What is Scikit-Learn?

Introduction

Here is a brief description of the the research paper titled “Scikit-learn: Machine Learning in Python” published in the “Journal of Machine Learning”. This paper explains the brilliance of Scikit-learn or how is is more commonly known Sklearn. First it starts off with what Scikit-learn is, then the visions of the project, how it was compiled and then some tradeoffs it has due to the ease of use. So I will start at the beginning and walk you through these steps.

What is it?

Sklearn is a series of tools to be used within the Python programming language to perform “Supervised” and “Unsupervised” machine learning. The difference between these two types of machine learning are simply where or not the data is labeled, with “Supervised learning” having labels and “Unsupervised learning” unlabeled. Normally to perform machine learning tasks you would need to be very specialized in a computer-science but that is where the Scikit Learn library can come in handy, for it was designed for both ease of use and to be accessible to anyone who would like to make use of it to help the growing need in statistical data analysis. To achieve this goal Sklearn did a couple of things: First it is distributed under a BSD (Berkeley Software Distribution) license which is a free software license that imposes minimal restrictions on the use and distribution of the software. Second it incorporates compiled code opposed to interpreted code, giving it the ability to reference a master list for steps on which files to run instead of running the code line by line. Third it references only two python packages to facilitate easy distribution compared similar toolboxes that reference many more. Fourth it uses imperative programming which uses statements to change a programs state instead of data flow programming which needs to follow a graph in order to perform operations. Lastly in the background it uses some C++ libraries to quickly reference implementations of support vector machines (two group classification models) and generalized linear models.

Vision of the Project

The primary vision for Sklearn was not to have the most features but to provide solid implementations and use naming for functions consistent to python and numpy style documentation. To apply this ease of use Sklearn attempts to keep the different number of objects to a minimum and avoid framework code so that it can be adapted to peoples needs. To expand on this idea of being adaptable they also base their development on community tools such as GitHub and public mailing lists encouraging the community to contribute. As well as providing ∼300 page user guide, class references, a tutorial, installation instructions, as well as more than 60 examples of real world applications while trying to minimize machine learning jargon but maintaining precision in their functions.

How it is Compiled?

Objects in Scikit are interface based giving them the ability to attach together. This allows them to use a consistent interface, the two most important being the central object which is an estimator and a cross-validation iterator.

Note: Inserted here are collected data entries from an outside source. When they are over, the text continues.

| composition | value [muB per V atom], lab-measured |
|---|---|
| V2CoO4 (Fd-3m): Spin plus orbital moment per V atom in Co1.21V1.79O4 (Co on 10.5% of V sites), from XMCD in 0.5 T; negative means antiparallel to the field and to the tetrahedral Co moment; uncertainty 0.12 | -0.84 |
| BaVSe3 (P63/mmc): Ordered moment per V atom along the easy c axis (the V chains) in the ferromagnetic state of a single crystal, uncertain by 0.2 muB. The hexagonal crystal is orthorhombically distorted in the ordered state | 0.6 |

Experimental results

## MgB12
Measured results
melting point: 2200 °C

## LaFeO3 (approximate)
Measured results
melting point: 1920 °C

## KPO3
Measured results
melting point: 810 °C

## Ni3P (incongruent)
Measured results
melting point: 970 °C

## RbMnCl3 (congruent)
Measured results
melting point: 552 °C

## Zn(NO3)2(H2O)
Measured results
melting point: 70.7 °C

## Ar (Fm-3m, fcc)
Measured results
melting point: -189.3 °C

## Hg2Cl2 (vapour pressure above 1 atm)
Measured results
melting point: 543 °C

## Y5Si3
Measured results
melting point: 1855 °C

## CeAl2
Measured results
melting point: 1465 °C

## Sn (β (white tin), body-centred tetragonal)
Measured results
melting point: 232 °C

## Ni0.473Al0.527 (Pm-3m, B2)
Measured results
melting point: 1620 °C

## TbI3
Measured results
melting point: 957 °C

## P2O5 (M (volatile form), metastable form, under own vapour pressure (about 4.7 atm))
Measured results
melting point: 420 °C

## LiB3O5 (Pna21, incongruent)
Measured results
melting point: 834 °C

## NH4H2PO4 (approximate)
Measured results
melting point: 190 °C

{"formula": "Cu3(CO3)2(OH)2 (P21, azurite, monomer Cu site, for Cu)", "source": "lab-measured", "ordered moment [μB]": 0.68}
{"formula": "TlBa2YCu2O7 (tetragonal, average per Cu, well below Neel temperature, for Cu)", "source": "lab-measured", "ordered moment [μB]": 0.52}
{"formula": "CeZn2 (Imma, orthorhombic, for Ce, 4.2 K)", "source": "lab-measured", "ordered moment [μB]": 1.6}
{"formula": "HoNiGe (Pnma, TiNiSi type, for Ho)", "source": "lab-measured", "ordered moment [μB]": 9.98}
{"formula": "Fe2TeO6 (P42/mnm, trirutile, for Fe, along c, 4.2 K)", "source": "lab-measured", "ordered moment [μB]": 4.19}
{"formula": "DyBa2Cu3O6.54 (powder, approximate, for Dy)", "source": "lab-measured", "ordered moment [μB]": 7}
{"formula": "NiS2 (antiferromagnetic phase, for Ni)", "source": "lab-measured", "ordered moment [μB]": 1.17}
{"formula": "Cr1.95Fe0.05Al (for Cr)", "source": "lab-measured", "ordered moment [μB]": 0.84}
{"formula": "TbAu2Si2 (powder, for Tb, along [110])", "source": "lab-measured", "ordered moment [μB]": 8.7}
{"formula": "Nd2Fe14BH4 (P42/mnm, 4g site, for Nd, 300 K)", "source": "lab-measured", "ordered moment [μB]": 2.2}
{"formula": "Fe0.66Ni0.34 (disordered invar alloy, for Fe, 300 K)", "source": "lab-measured", "ordered moment [μB]": 1.8}
{"formula": "CsVBr3 (P63/mmc, CsNiCl3 type, for V)", "source": "lab-measured", "ordered moment [μB]": 1.87}
{"formula": "Ni3Fe (chemically ordered, for Ni)", "source": "lab-measured", "ordered moment [μB]": 0.62}
{"formula": "MnFe2O4 (Fd-3m, spinel, tetrahedral A-site average, about 81% Mn, rest Fe, for Mn, 300 K)", "source": "lab-measured", "ordered moment [μB]": 4.33}
{"formula": "Nd (P63/mmc, dhcp, cubic sites, modulation amplitude, below 7.5 K, for Nd, in the basal plane)", "source": "lab-measured", "ordered moment [μB]": 1.8}
{"formula": "ZnNMn3 (Mn(1,2) sites, noncollinear phase below 140 K, for Mn)", "source": "lab-measured", "ordered moment [μB]": 0.61}
{"formula": "KFeF3 (perovskite, for Fe)", "source": "lab-measured", "ordered moment [μB]": 4.4}
{"formula": "Cr2O3 (R-3c, for Cr, 4.2 K)", "source": "lab-measured", "ordered moment [μB]": 2.8}
{"formula": "CuCr2Se4 (Fd-3m, spinel, B site, for Cr, 298 K)", "source": "lab-measured", "ordered moment [μB]": 2.3179}
{"formula": "Mn0.80Pd1.20 (P4/mmm, CuAuI type, for Mn, 298 K)", "source": "lab-measured", "ordered moment [μB]": 4.2}
{"formula": "CeMnSi2 (Cmcm, TbFeSi2 type, for Ce)", "source": "lab-measured", "ordered moment [μB]": 0.23}
{"formula": "Mn3ZnN (Pm-3m, cubic, Mn I site, for Mn, 140 to 183 K)", "source": "lab-measured", "ordered moment [μB]": 1.21}
{"formula": "TbP (Fm-3m, for Tb)", "source": "lab-measured", "ordered moment [μB]": 6.2}
{"formula": "Fe (Fm-3m, fcc, metastable fcc phase, for Fe)", "source": "lab-measured", "ordered moment [μB]": 0.7}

The estimator implements a fit method that accepts arguments given as an array of data and optionally labels for supervised learning, given that it is a supervised learning argument the estimator can implement a predict method which returns predicted values for as an output for the data that is input. For certain models it also has a transform method that returns modified data after being input into a function.The other main object, the cross validation iterator, is used to create pairs of training and testing from the data you input to validate the model that the estimator is creating.

Tradeoffs

Do to some of the features of Sklearn it loses some of its accuracy on large data sets. One of the greatest contributors to this is the Elastic Net which is a regularized regression method that provides great results on small to medium amounts of data but can can produce some error on larger steps, to combat this they could implement Karush–Kuhn–Tucker conditions though that would slow down processing of the model. Their K-Nearest-Neighbors algorithm again does amazing on small and medium data sets but on large datasets to reduce processing it uses a brute force search to complete the model again increasing error in larger sets. On other models there are similar problems that Sklearn implemented to reduce processing time. Therefore overall Scikit-Learn is the perfect tool for small or medium data sets but if you are using it to compute huge datasets it is probably best to use a more specialized set of tools.

Conclusion

For most people trying use machine learning in python Scikit-learn is the perfect tool for you, but if you are trying to process large amounts of data you may want to find a specialized toolkit. The greatness of Sklearn comes from its task oriented interface making it easy to compare different methods of machine learning, and the wide variety of learning algorithms, both supervised and unsupervised, that it employs.

Reference

Pedregosa, Fabian, et al. “Scikit-Learn: Machine Learning in Python.” Journal of Machine Learning Research 12, Oct. 2011, www.jmlr.org/papers/volume12/pedregosa11a/pedregosa11a.pdf.